◆ **Problem description**:
Use the text about the inspiration for a song to answer these questions.
(a) From what place are the two main characters pictured looking down?
(b) Which circle and bolgia from Dante do the lyrics about impalas nod to?
(c) What kind of camera was used to record a lot of the music video to "Same Spot"?

◆ **Text segment**:
•••••

What inspired the song?

Lyrically this song started off with a few vague images, as do many lyrics I come up with, and I sort of pieced them together. The whole band ultimately helped edit.

Originally, I pictured a sort of a sprawling, dystopian city—a kind of rusty city hell. In it, I imagined two main characters, possibly a couple (or friends), looking down from a rooftop into smog and the industrial rat race. They are bolstering one-another, speaking as if they are separate from it, when in reality they are destined to be a part of it—Destined to repeat patterns + identify with them.

The characters find comfort in each other, not in the world, it would seem. But they are of the world. They are worldly.

I was reading Dante’s Inferno a lot. Dante’s rings of the underworld + different circles of hell was something I was thinking about. Circle imagery is sprinkled liberally throughout the song. I kind of thought of circles and how it relates to the Ouroboros. The lyrics “ You watch impalas move donuts round the lot. They all move backwards. They all move back.” Is my wink and nod to Circle 8, Bolgia 4 from Dante.

The charters in the song talk in circles, and keep cycling through a wide spectrum of talking points. They do this until they land on something they both intrinsically agree on, forgetting the lot of their disagreements——Feelings of understanding overshadowing anything else. That can be distorting. I imagined the two characters in the song on some kind of amphetamine. I kept thinking about Politicians like Trump, who are constantly speaking on every side of an issue, as a manipulation tactic, so his base will eventually zone in on what they wanted to hear from the beginning. He will affirm and denounce the same subject in one ramble. I think about how often I’ve known people who work like this.

The song is kind of a hodgepodge, for sure.

 

What do you want people to take away from the song?

Everyone’s interpretation of the song is true and valid. I don’t want to tell anyone what to take away or feel from it. If someone gets something totally different from what I originally intended, that’s beautiful. A lot of things are open ended and language is flexible.

 

Anything else noteworthy?

The music video to “Same Spot” was made by the band, and a lot of it was recorded with a junker surveillance camera one of our band members bought online.

•••••

◆ **Data excerpt**:
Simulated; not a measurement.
{"formula": "Ba4Ag3Ge20", "space_group": "Pm-3n", "property": "relaxed structure and ground state", "method": {"name": "r²SCAN", "program": "dft", "in_general": "The crystal is relaxed with density functional theory in a plane-wave PAW code, using r²SCAN, a meta-GGA functional, with spin. DFT starts from a learned potential's guess (PET-MAD or PET-OMat) where that lies near the starting structure, and from the starting structure too where the guess goes far. A few collinear magnetic orders are tried wherever a moment survives, and the relaxation keeps the starting symmetry unless such an order lowers it. All this is at 0 K, for perfectly ordered crystals, without zero-point energy, spin–orbit coupling, a Hubbard U or long-range dispersion forces."}, "structure": {"cell": {"a": 10.88}, "sites": [["Ba", "2a", 0, 0, 0], ["Ba", "6c", 0.25, 0, 0.5], ["Ag", "6d", 0.25, 0.5, 0], ["Ge", "16i", 0.183, 0.183, 0.183], ["Ge", "24k", 0, 0.1153, 0.3068]], "relaxed_in": "r²SCAN", "starting_structure": "a calculated one from the Materials Project", "before_relaxation": {"space_group": "Pm-3n", "cell": {"a": 11.02}, "sites": [["Ba", "2a", 0, 0, 0], ["Ba", "6c", 0.25, 0, 0.5], ["Ag", "6d", 0.25, 0.5, 0], ["Ge", "16i", 0.1829, 0.1829, 0.1829], ["Ge", "24k", 0, 0.1152, 0.3073]]}}, "values": {"volume_Å3_per_atom": 23.85, "density_g_per_cm3": 6.0, "formation_energy_eV_per_atom": -0.297, "cohesive_energy_eV_per_atom": 3.79, "band_gap_eV": 0.0, "magnetic_order": "none"}, "notes_on_the_results": {"notes": ["Relaxed Ba₄Ag₃Ge₂₀: space group Pm-3n, 54 atoms in the primitive cell, 23.85 Å³ per atom, 6.00 g/cm³", "Neighbours: Ba1 has 20 Ge (8 at 3.45 and 12 at 3.57 Å). Ba2 has 20 Ge (8 at 3.66, 8 at 4.05 and 4 at 4.23 Å) and 4 Ag at 3.85 Å. Ag has 4 Ge at 2.56 Å and 4 Ba at 3.85 Å. Ge1 has 4 Ge (3 at 2.51 and 1 at 2.52 Å), 4 Ba (1 at 3.45 and 3 at 4.05 Å) and 3 Ag at 4.05 Å [9 more Ge at 3.98 to 4.09 Å]. Ge2 has 3 Ge at 2.51 Å, 1 Ag at 2.56 Å and 4 Ba (1 at 3.57, 2 at 3.66 and 1 at 4.23 Å) [11 more Ge at 4.04 to 4.20 Å].", "Formation energy: −0.297 eV per atom, from bcc Ba (space group Im-3m), fcc Ag (space group Fm-3m) and Ge (space group Fd-3m).", "Magnetism: no moments survive from a start with parallel spins.", "Band gap (r²SCAN): none, so it is a metal. Its Fermi level lies about 0.1 eV below a gap of about 0.4 eV, with 2 holes between them for every 54 atoms. The density of states at the Fermi level, averaged over about 0.1 eV, is 0.31 per eV per atom."]}, "run_times": {"this_calculation": ["The learned potential PET-MAD, first guess at the structure, which DFT may not use (54 atoms): 9 s on 4 vCPUs (AMD EPYC).", "r²SCAN single point, 4 runs (54 atoms): from 15 s (32 k-points, light settings) to 27 s (3×3×3 k-mesh, spin-polarised) on 16 vCPUs, summing to 89 s.", "r²SCAN relaxation (54 atoms, 32 k-points, 4 steps): 29 s on 16 vCPUs (AMD EPYC).", "r²SCAN single point with band energies (54 atoms, 54 k-points, bands at 19 k-points): 61 s on 16 vCPUs (Intel Xeon).", "Together these used 48 vCPU-minutes."]}}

•••••

◆ **Task solution**:
(a) A rooftop
(b) Circle 8, Bolgia 4
(c) A junker surveillance camera